I have to admit, I was finding it hard to write about golf for today. I seem to have a mental block or something, but I finally decided on the following topic. How do you keep score when playing golf. It seems like a strange topic, yet I assure you there is a plethora (nice word) of ways to determine your score. They all have their advantages and depending on the day, I will choose from any of them.
I use the following three methods when keeping my own score during none tournament rounds.
If you like math, the easiest way is to write your exact score of each hole on the score card. It is simple, but sometimes the numbers become challenging as adding up numbers between 5 and 8 have never been my strong suit. However, it offers the truest form of score keeping and you cannot go wrong by capturing the raw data.

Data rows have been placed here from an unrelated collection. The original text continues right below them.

First-principles data

[r2SCAN+D3(BJ)] Hf2Zr2NbS10 (P3m1, trigonal), neutral Hf vacancy defect (VHf) (site 2 of 2), 45-atom host supercell: mean outward shift of the defect site's first shell of neighbours = -0.246 Å, largest shift of a host atom = 1.003 Å
[DFT-r2SCAN] Mn4AuSiC2 (P-6m2, hexagonal), neutral Si-on-Mn antisite (SiMn) (site 1 of 2), 32-atom host supercell: mean outward shift of the defect site's first shell of neighbours = -0.023 Å, largest shift of a host atom = 0.089 Å
[DFT-r2SCAN] CoCuAl (P3m1, trigonal), neutral Cu vacancy defect (VCu), 27-atom host supercell: mean outward shift of the defect site's first shell of neighbours = -0.014 Å, largest shift of a host atom = 0.031 Å
[DFT-r2SCAN] Ti4CuGaN2 (P-6m2, hexagonal), neutral Ga-on-N antisite (GaN), 32-atom host supercell: mean outward shift of the defect site's first shell of neighbours = 0.221 Å, largest shift of a host atom = 0.248 Å
[r2SCAN+D3(BJ)] Y2I3 (C2/m, monoclinic), neutral Y vacancy defect (VY) (9-fold site), 30-atom host supercell: mean outward shift of the defect site's first shell of neighbours = -0.003 Å, largest shift of a host atom = 0.101 Å
[DFT-r2SCAN] Ba3CaMg (Cmcm, orthorhombic), neutral Mg vacancy defect (VMg), 30-atom host supercell: mean outward shift of the defect site's first shell of neighbours = 0.083 Å, largest shift of a host atom = 0.708 Å
[DFT-PBEsol] Fe3Co2Pt3Ni4 (Pm), neutral Fe-on-Co antisite (next to 4 Fe, 5 Ni and 3 Pt), 24-atom cell: mean outward shift of the defect site's first shell of neighbours = 0.009 Å, largest shift of a host atom = 0.036 Å
[DFT-r2SCAN] LaY2AlC (P4/mmm), neutral C vacancy, 40-atom cell: mean outward shift of the defect site's first shell of neighbours = 0.075 Å, largest shift of a host atom = 0.081 Å
[DFT-r2SCAN] InAl3B2P6 (P3m1, trigonal), neutral B vacancy defect (VB) (site 1 of 2), 36-atom host supercell: mean outward shift of the defect site's first shell of neighbours = 0.333 Å, largest shift of a host atom = 0.470 Å
[DFT-r2SCAN] Ta3Nb2C2N3 (P3m1, trigonal), neutral C-on-N antisite (CN) (next to 6 Nb), 40-atom host supercell: mean outward shift of the defect site's first shell of neighbours = -0.006 Å, largest shift of a host atom = 0.015 Å
[r2SCAN+rVV10] Ta2W2S3Se5 (P3m1, trigonal), neutral W vacancy defect (VW) (site 2 of 2), 48-atom host supercell: mean outward shift of the defect site's first shell of neighbours = 0.036 Å, largest shift of a host atom = 0.133 Å
[r2SCAN+D3(BJ)] In7GaSe6S2 (P1, triclinic), neutral Ga-on-In antisite (GaIn) (site 6 of 7), 32-atom host supercell: mean outward shift of the defect site's first shell of neighbours = -0.155 Å, largest shift of a host atom = 0.164 Å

Second is writing the number of strokes under, at, or over par. So, if I shot a eagle, I would write -2, par is 0 and bogey is 1. Think you get my drift. At the end you add all these smaller numbers; the challenge is being able to add positive and negative numbers. At the end, you add your score to whatever par was and that is your final count.

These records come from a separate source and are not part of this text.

{"formula": "Th2FeB10", "sg": "Pbam", "case": "(041) surface, no spin", "xc": "r²SCAN", "work function [eV]": 3.84}
{"formula": "rhombohedral Y2SiTe (10-14) surface", "sg": "R-3m", "xc": "r²SCAN+rVV10", "work function [eV]": 4.00}
{"formula": "Ti2AlSb3", "sg": "P-4m2", "case": "(001) surface", "xc": "r²SCAN", "work function [eV]": 4.60}
{"formula": "hexagonal niobium(IV) selenide (0001) surface", "sg": "P6_3/mmc", "xc": "vdW-DF3-opt2", "work function [eV]": 5.81, "experimental value": "NbSe2 (P63/mmc): work function = 5.9 eV"}
{"formula": "rhombohedral hafnium(I) chloride (0001) surface", "sg": "R-3m", "xc": "r²SCAN+D4", "work function [eV]": 3.31}
{"formula": "cubic V6CoIr (321) surface", "sg": "Pm-3", "xc": "r²SCAN", "work function [eV]": 4.09}
{"formula": "SrMg4Sn2", "sg": "P42/mnm", "case": "(301) surface", "xc": "r²SCAN", "work function [eV]": 3.40}
{"formula": "trigonal ScPd2In2 (0001) surface", "sg": "P-3m1", "xc": "r²SCAN", "work function [eV]": 4.05}
{"formula": "monoclinic Ni2Rh3 (31-1) surface", "sg": "C2/m", "xc": "r²SCAN", "work function [eV]": 4.94}
{"formula": "tetragonal Zr3Si (120) surface", "sg": "P4_2/n", "xc": "r²SCAN+rVV10", "work function [eV]": 3.72}
{"formula": "tetragonal Hf3Cu4 (110) surface", "sg": "I4/mmm", "xc": "r²SCAN", "work function [eV]": 4.30}
{"formula": "LiTi4N4", "sg": "I4/m", "case": "(100) surface", "xc": "r²SCAN", "work function [eV]": 3.03}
DFT results

Ag4Al (Immm), at 5 GPa | HSE06 hybrid DFT | density of electronic states g(E) within roughly 0.2 eV on either side of the Fermi level 0.204 states/eV per atom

Third, and the method I usually use, is to keep a running score. I use the second method and add it up along the way. This method provides me an instant snap shot of how my score relates to par. I find it useful if I need to press a hole when assess risk reward.

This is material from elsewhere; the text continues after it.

Computed values

CoPS (space group Pca2_1), substitutional Fe impurity at the Co site (FeCo), 1 in 8 by DD-PBE0 → calculated widest gap near the Fermi level 0.540 eV, calculated gap between filled and empty levels 0.540 eV, net spin moment of the cell 1 μB, largest spin moment on one atom 1.118 μB [lab value: undoped CoPS (pyrite-type derivative, tetragonal): band gap = 0.4 eV (298 K)]
CaZnPb, slab cut parallel to the (10-10) plane, about 12 Å thick, with Hg for the outermost Zn by r2SCAN meta-GGA → density of states within about 0.2 eV of the Fermi level 0.469 states/eV per atom
LiNbO3-type LiUO3 (11-20), 10.8 Å film by DFT (PBEsol) → ionization potential 3.53 eV
Sn2GeSi (001) (space group P2_1/m), 20.9 Å film, hydrogen-capped by r2SCAN meta-GGA → electron affinity 4.05 eV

I use the first method if I am keeping score for a group of 3 or 4; playing in tournaments; or any other competition. There is one exception though and that is during Match Play events.
Match play events do not require an actual score capturing the number of strokes each play made; the only requirement is to count the number of holes won or lost. There are two methods, straight score or accumulative. Either works. What I mean by that is for straight score I write a -1 if I lost, 0 for a tie and +1 if I win the hole. I add these up after and if the number is positive I won. Next is accumulative (this is my favourite method). I keep the actual score per hole in relation to being up or down at that moment. This is helps, as I stated earlier, to determine if I need to take more chances or play more defensively. Again match play requires a slightly different system of scoring, but the principles are the same for stroke play.
There are other formats that require slightly different scoring methods, but I do not play in those events as they are not popular in my area. Regardless, keeping score is the fundamental method to create a baseline of information to help improve your golf game in the future.
Tomorrow, I will show how I keep my stats with a scorecard. You might find it interesting.
How do you keep score?
I am a grateful golfer! See you on the links!